§ WORK TASK A:
Using the passage on the Belfast parade, give a short answer to each question.
(i) Which body did Unionist politicians line up to criticise?
(ii) On which channel was Patton interviewed?
(iii) What does Patton say both sides need to be?
§ WORK TASK B: From the passage on the Belfast parade, list in order all the sentences of Patton's that follow the words "But later he said:", quoting each in full.
§ WORK TASK C:
Does each statement here agree with the passage on the Belfast parade? Reply yes or no to each, and quote the words that decide it.
(i) Roy Patton is the Anglican Archbishop of Armagh.
(ii) Patton accepts that those concerned have a right to parade.
(iii) Patton says that the order has helped to foster good relationships.

§ PASSAGE TO READ:
+ + + + +
Church Leaders Call Royal Black Behaviour ‘Un-Christian’: Is Parading a ‘Right’ for Christians?

With Unionist politicians lining up to criticise the Parades Commission and defend the Royal Black Institution parade in Belfast this past weekend, the Presbyterian Moderator (Roy Patton) and Anglican Archbishop of Armagh (Alan Harper) have called the conduct of those who took part ‘un-Christian.’

In an interview last night on UTV, Patton said:

I think any right thinking person would consider that what we viewed is not in keeping with Christian profession.

When asked directly if he thought that the conduct of the Black in Belfast was un-Christian, Patton replied:

I think that it raises questions for the Order. I recognise that in many different contexts, local contexts, the order behaves in a very Christian way and … have helped to foster good relationships.

But later he said:

… In terms of what actually happened … I think that was not in keeping with Christian teaching. I think we certainly would say that they have every right to march and to parade but the way that they treat their neighbours is actually very important as well. And both sides need to be sensitive as far as matters are concerned.
+ + + + +
§ SUPPLIED MATERIAL:
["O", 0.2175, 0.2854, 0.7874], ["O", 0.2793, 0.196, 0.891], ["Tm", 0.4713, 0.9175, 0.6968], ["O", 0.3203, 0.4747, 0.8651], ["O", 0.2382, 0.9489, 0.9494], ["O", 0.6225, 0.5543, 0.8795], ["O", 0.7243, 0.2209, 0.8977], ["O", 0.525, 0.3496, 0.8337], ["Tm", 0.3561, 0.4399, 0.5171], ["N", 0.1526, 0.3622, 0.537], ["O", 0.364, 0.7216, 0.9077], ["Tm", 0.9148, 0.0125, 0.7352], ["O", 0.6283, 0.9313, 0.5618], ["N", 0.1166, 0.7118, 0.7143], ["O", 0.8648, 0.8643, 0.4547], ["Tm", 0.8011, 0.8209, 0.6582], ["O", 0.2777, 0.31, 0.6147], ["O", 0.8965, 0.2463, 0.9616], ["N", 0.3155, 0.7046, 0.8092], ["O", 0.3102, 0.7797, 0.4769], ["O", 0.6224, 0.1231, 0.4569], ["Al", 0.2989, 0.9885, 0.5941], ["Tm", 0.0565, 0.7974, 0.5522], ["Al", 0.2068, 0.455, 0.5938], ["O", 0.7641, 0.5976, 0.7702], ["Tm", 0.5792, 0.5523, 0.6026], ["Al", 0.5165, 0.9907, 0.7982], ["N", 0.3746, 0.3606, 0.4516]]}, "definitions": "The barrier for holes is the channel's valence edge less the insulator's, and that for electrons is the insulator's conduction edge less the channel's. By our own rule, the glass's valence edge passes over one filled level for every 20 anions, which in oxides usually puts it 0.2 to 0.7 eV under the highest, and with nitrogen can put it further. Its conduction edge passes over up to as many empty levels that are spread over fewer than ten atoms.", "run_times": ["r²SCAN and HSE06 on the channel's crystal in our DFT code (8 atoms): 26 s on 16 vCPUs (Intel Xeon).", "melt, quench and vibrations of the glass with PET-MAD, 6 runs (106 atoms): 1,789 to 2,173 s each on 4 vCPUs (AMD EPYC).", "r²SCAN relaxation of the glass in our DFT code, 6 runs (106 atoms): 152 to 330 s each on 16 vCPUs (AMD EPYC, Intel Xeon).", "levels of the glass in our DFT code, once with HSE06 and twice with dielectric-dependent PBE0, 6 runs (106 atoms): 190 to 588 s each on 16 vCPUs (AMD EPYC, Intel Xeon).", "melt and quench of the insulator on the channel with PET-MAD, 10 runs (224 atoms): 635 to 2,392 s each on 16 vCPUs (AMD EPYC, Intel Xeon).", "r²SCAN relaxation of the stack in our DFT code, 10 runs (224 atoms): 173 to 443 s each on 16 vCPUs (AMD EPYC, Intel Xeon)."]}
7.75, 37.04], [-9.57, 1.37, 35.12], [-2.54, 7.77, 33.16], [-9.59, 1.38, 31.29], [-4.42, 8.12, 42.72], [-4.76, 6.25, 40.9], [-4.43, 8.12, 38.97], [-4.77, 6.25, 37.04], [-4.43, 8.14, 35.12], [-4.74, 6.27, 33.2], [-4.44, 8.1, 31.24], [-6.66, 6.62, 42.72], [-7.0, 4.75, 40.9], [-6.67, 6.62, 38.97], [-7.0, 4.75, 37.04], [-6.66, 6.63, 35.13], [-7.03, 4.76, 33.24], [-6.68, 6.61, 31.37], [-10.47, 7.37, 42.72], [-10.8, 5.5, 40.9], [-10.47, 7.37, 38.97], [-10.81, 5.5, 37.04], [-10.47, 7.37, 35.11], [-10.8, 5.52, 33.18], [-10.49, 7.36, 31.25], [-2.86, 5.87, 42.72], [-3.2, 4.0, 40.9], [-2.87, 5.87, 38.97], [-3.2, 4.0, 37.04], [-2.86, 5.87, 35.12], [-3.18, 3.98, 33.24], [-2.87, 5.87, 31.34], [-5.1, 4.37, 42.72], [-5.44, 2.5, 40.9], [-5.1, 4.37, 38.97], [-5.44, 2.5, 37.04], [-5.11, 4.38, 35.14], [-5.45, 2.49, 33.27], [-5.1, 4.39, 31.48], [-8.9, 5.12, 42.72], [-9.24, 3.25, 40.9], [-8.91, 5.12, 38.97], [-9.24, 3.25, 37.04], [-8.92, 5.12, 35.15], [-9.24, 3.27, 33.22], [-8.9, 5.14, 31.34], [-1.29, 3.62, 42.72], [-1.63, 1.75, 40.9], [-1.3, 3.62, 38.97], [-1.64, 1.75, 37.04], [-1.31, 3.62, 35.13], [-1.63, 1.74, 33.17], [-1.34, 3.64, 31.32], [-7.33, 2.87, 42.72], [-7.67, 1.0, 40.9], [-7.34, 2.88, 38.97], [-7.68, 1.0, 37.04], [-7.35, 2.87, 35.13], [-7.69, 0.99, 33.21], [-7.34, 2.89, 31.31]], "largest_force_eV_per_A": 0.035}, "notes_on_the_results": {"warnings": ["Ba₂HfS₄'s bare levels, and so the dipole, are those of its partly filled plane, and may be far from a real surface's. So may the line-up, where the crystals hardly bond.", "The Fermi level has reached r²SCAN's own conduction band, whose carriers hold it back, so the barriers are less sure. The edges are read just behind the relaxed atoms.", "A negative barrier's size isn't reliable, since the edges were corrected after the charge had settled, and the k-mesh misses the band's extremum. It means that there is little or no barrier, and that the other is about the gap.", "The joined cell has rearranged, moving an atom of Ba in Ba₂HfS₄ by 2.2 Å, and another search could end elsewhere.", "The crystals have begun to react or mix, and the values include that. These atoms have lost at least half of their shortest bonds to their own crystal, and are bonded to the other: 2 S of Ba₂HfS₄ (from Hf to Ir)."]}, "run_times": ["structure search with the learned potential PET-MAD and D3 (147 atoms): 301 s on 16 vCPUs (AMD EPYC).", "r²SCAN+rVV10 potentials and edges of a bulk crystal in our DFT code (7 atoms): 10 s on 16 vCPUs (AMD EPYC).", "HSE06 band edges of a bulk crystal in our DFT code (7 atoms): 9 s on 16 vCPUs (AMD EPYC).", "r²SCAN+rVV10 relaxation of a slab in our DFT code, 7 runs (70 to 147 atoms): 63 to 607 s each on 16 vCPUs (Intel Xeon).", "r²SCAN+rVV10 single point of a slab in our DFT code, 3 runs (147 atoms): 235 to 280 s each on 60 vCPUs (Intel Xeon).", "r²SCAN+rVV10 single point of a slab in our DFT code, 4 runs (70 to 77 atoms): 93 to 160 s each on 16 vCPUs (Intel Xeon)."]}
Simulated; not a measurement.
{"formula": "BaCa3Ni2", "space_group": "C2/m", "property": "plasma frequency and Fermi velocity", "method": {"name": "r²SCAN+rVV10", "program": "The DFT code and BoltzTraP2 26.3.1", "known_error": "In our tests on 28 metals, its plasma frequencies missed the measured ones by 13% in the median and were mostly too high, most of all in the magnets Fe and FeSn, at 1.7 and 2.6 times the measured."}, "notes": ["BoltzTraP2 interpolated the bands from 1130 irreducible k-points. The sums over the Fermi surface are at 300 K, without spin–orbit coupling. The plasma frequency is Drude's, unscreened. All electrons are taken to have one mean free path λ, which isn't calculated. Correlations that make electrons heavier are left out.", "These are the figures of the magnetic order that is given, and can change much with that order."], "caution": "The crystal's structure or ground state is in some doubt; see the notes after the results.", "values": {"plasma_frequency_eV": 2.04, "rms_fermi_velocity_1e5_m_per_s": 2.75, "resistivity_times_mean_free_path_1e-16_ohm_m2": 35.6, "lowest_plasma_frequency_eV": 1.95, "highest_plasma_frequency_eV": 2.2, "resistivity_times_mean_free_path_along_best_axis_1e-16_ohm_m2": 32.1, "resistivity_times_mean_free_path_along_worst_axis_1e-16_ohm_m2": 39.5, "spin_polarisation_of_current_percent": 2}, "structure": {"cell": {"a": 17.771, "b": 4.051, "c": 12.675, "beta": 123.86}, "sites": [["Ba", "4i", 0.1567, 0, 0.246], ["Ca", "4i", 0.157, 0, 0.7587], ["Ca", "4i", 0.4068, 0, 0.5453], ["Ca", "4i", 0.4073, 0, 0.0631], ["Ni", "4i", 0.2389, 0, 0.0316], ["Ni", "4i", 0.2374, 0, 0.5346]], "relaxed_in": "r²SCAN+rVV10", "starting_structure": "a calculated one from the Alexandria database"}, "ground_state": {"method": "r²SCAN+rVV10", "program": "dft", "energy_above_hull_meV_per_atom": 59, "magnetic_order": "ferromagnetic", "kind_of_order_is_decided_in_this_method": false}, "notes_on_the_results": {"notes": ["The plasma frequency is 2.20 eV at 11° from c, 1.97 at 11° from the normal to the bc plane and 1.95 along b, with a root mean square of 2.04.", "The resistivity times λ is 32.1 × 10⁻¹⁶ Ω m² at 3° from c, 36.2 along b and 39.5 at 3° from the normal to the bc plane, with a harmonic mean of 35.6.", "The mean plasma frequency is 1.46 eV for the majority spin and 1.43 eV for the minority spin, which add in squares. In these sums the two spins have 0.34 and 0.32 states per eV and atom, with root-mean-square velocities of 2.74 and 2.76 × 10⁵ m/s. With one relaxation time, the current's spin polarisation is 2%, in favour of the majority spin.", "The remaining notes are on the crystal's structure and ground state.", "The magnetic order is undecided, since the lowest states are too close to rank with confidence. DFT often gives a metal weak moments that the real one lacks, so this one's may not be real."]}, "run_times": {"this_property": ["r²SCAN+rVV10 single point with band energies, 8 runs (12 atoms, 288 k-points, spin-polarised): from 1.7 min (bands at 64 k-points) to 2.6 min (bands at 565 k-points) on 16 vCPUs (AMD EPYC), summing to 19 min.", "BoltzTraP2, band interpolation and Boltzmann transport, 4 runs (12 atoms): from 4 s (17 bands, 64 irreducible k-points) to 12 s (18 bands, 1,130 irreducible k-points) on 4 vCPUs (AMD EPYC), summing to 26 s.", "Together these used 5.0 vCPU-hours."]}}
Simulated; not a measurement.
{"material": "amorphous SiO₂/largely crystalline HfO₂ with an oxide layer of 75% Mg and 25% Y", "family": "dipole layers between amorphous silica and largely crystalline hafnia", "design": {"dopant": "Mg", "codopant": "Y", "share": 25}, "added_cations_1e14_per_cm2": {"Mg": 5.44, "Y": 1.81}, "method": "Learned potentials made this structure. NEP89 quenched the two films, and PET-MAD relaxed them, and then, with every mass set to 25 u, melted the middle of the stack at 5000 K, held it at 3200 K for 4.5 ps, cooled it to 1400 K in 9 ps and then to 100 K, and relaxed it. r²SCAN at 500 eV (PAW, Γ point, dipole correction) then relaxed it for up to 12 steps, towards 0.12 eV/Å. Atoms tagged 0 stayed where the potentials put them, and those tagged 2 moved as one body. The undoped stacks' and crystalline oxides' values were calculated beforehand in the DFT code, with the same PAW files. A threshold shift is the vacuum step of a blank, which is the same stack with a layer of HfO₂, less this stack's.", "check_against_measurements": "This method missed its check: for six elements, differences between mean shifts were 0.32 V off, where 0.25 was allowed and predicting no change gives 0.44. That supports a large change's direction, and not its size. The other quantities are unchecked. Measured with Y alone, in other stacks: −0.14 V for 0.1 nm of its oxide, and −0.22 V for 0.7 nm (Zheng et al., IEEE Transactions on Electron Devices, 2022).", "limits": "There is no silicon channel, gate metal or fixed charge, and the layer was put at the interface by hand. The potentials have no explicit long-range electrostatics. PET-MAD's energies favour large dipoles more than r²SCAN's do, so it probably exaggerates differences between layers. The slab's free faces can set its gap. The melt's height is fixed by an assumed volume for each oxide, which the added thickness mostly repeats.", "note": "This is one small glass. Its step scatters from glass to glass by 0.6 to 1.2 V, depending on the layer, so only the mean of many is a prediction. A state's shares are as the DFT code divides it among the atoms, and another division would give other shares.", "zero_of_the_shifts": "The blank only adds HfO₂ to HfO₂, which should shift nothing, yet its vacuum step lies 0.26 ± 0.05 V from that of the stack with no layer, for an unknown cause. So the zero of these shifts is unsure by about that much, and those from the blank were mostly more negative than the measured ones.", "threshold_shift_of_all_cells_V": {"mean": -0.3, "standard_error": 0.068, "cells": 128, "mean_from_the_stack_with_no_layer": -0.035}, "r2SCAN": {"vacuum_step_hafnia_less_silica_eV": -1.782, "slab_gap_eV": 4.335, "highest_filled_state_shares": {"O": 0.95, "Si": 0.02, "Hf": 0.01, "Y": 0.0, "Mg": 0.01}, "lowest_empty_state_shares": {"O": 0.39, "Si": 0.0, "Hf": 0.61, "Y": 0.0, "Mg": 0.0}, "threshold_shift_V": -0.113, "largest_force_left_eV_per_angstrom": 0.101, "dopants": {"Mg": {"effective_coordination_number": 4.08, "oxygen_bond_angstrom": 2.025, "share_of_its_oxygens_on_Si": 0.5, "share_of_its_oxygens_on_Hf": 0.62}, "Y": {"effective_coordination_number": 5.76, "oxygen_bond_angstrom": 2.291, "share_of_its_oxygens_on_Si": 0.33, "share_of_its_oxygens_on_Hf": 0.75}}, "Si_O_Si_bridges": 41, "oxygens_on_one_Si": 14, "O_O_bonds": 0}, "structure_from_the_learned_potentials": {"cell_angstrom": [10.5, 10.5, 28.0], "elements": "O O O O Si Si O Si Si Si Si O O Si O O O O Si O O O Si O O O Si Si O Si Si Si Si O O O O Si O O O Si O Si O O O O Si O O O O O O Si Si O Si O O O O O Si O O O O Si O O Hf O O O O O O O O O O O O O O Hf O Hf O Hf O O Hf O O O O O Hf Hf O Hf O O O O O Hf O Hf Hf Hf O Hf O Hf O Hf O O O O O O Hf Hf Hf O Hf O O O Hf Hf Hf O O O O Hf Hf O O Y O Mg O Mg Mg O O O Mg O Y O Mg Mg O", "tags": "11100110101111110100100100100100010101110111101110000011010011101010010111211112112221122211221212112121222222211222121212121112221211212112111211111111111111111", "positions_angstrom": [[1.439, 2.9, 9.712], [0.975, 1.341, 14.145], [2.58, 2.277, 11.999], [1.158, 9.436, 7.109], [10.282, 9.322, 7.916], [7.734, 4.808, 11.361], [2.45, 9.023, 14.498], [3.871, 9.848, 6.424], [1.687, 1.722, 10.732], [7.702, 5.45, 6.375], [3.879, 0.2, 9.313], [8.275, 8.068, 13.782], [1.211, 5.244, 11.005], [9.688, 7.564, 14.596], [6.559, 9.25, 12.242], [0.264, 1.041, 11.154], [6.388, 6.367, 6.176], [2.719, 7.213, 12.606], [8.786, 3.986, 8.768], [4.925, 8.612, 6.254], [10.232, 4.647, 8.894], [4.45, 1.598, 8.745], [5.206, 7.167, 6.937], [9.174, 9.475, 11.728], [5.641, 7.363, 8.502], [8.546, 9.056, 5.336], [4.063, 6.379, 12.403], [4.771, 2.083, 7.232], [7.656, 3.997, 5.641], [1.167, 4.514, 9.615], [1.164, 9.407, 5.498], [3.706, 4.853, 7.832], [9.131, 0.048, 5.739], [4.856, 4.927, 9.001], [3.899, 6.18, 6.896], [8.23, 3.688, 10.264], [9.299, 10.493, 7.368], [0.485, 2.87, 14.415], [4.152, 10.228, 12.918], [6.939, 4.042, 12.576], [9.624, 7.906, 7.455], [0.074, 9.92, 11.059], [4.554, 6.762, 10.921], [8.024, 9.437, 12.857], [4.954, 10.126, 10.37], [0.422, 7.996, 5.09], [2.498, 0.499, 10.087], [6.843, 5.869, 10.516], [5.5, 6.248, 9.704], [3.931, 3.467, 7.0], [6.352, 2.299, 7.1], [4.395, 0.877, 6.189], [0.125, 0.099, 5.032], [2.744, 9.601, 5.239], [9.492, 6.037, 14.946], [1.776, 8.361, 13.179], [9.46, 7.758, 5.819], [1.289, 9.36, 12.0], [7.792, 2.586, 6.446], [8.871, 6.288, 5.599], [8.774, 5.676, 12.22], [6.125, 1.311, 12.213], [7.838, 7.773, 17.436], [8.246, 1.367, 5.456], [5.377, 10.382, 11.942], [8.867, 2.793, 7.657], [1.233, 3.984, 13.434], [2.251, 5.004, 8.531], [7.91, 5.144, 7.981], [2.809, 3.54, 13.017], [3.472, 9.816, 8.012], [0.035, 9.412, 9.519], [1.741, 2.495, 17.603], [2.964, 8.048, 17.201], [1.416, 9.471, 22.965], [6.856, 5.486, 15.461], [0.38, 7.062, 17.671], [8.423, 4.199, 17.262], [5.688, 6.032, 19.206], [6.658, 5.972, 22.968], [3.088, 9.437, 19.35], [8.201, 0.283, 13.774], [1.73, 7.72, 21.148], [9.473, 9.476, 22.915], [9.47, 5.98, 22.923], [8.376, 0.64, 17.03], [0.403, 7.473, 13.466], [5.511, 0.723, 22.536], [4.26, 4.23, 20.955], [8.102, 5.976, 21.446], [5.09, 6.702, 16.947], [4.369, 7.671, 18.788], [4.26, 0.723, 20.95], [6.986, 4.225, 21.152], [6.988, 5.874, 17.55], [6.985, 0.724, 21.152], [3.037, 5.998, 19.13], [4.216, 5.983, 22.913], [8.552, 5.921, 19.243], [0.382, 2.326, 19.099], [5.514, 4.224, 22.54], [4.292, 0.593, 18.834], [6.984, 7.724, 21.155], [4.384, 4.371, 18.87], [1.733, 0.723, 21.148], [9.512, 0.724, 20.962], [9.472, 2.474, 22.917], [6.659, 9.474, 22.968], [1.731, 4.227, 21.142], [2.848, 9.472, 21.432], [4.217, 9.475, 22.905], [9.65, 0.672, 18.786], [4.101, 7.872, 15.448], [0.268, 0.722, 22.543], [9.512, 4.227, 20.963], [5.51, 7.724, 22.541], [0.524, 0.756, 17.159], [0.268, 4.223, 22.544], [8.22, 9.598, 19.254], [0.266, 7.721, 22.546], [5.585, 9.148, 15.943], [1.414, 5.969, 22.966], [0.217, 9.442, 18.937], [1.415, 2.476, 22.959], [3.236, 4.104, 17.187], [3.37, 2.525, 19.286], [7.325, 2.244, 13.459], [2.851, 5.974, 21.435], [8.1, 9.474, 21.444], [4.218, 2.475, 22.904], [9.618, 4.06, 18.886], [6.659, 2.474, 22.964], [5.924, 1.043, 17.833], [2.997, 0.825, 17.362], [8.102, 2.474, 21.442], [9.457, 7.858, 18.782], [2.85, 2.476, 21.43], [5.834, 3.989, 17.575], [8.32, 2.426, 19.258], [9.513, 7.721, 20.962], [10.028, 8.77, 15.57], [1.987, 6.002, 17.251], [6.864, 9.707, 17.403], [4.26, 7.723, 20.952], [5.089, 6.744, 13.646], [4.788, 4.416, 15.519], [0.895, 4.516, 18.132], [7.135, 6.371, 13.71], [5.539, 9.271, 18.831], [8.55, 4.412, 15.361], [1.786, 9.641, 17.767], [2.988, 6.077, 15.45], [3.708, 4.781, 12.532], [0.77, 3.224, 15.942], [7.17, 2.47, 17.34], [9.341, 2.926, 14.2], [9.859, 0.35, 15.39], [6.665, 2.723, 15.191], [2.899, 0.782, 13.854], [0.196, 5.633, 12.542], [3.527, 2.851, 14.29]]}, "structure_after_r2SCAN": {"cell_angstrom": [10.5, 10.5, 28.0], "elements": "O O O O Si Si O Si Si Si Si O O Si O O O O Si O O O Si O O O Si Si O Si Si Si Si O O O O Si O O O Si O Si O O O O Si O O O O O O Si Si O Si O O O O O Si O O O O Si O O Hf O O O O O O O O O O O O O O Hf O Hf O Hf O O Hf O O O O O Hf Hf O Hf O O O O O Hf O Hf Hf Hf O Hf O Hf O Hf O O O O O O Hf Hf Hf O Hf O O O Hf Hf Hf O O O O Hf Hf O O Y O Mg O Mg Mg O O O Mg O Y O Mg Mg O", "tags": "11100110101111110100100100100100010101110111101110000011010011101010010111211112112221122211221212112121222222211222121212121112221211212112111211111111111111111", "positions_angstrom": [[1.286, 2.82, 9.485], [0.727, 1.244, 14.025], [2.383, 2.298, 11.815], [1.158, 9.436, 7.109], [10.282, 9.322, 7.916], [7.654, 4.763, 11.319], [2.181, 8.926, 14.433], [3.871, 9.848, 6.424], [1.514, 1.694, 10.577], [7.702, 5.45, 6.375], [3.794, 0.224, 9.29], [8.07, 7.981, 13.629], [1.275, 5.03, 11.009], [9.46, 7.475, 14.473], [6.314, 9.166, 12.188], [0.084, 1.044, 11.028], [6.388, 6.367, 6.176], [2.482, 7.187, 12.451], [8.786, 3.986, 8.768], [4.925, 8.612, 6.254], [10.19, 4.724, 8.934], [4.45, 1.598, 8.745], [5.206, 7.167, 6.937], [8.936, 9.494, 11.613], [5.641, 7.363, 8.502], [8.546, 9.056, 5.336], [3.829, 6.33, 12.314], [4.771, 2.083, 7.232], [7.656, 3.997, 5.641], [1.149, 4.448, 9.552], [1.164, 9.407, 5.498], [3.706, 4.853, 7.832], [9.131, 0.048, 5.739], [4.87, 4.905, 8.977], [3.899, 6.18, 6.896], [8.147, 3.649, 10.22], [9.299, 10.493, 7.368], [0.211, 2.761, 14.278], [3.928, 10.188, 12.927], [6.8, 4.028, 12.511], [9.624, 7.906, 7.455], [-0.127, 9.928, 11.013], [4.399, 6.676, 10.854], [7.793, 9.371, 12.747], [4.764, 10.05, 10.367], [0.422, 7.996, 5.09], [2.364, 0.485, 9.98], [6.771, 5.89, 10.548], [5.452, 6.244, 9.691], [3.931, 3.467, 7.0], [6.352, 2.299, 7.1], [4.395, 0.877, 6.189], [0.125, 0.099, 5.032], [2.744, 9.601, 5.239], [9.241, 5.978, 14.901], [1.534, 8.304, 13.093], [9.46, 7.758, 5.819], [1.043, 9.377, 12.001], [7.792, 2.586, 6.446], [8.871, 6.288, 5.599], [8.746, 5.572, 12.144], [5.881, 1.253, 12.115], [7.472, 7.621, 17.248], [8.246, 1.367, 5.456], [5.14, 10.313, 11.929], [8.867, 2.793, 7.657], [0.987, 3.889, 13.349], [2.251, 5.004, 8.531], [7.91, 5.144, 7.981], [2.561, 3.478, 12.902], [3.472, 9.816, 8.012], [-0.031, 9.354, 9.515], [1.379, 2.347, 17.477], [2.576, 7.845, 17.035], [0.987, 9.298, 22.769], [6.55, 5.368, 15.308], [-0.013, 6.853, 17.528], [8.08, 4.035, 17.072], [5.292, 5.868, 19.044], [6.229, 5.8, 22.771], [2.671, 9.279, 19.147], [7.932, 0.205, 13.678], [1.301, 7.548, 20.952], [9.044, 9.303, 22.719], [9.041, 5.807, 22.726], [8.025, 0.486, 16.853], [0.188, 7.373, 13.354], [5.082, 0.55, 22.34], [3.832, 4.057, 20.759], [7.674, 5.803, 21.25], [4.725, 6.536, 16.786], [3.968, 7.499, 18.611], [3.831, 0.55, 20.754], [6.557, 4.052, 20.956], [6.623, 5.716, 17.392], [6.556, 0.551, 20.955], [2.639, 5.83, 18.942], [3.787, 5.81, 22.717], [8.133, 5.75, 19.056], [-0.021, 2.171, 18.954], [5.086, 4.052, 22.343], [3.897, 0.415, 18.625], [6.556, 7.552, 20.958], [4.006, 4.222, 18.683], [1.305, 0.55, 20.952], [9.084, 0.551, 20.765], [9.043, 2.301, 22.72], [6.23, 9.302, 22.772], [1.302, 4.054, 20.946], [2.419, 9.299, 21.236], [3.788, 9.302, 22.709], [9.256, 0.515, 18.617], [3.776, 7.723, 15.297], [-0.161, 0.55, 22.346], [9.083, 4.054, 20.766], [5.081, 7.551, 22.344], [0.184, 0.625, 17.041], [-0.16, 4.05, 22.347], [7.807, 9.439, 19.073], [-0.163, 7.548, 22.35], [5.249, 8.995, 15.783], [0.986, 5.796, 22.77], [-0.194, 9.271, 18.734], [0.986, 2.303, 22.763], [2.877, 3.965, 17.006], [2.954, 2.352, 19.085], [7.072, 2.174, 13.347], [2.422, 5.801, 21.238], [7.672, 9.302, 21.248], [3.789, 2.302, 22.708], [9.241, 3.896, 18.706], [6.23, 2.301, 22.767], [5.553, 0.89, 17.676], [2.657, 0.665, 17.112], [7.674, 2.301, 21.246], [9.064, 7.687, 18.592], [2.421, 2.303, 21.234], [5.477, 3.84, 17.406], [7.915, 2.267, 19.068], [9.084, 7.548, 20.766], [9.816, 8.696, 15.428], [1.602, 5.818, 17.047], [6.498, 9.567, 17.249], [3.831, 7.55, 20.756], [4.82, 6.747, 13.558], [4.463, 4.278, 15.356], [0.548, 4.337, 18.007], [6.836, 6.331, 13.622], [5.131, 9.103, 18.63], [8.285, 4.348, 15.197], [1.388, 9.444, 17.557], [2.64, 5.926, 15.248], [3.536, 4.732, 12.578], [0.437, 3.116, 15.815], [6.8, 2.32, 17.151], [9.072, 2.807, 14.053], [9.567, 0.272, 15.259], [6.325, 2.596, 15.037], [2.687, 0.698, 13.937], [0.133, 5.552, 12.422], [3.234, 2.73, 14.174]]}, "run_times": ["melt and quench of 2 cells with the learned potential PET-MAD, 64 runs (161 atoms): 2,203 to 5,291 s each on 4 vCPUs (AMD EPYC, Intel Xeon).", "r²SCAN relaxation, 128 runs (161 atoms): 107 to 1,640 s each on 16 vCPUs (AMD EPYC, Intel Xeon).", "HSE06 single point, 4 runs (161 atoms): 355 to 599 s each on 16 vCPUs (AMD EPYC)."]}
+ + + + +
§ EXPECTED OUTPUT A:
(i) The Parades Commission.
(ii) UTV.
(iii) Sensitive as far as matters are concerned.

§ EXPECTED OUTPUT B:
- "… In terms of what actually happened … I think that was not in keeping with Christian teaching."
- "I think we certainly would say that they have every right to march and to parade but the way that they treat their neighbours is actually very important as well."
- "And both sides need to be sensitive as far as matters are concerned."

§ EXPECTED OUTPUT C:
(i) No: "the Presbyterian Moderator (Roy Patton)".
(ii) Yes: "they have every right to march and to parade".
(iii) Yes: "have helped to foster good relationships".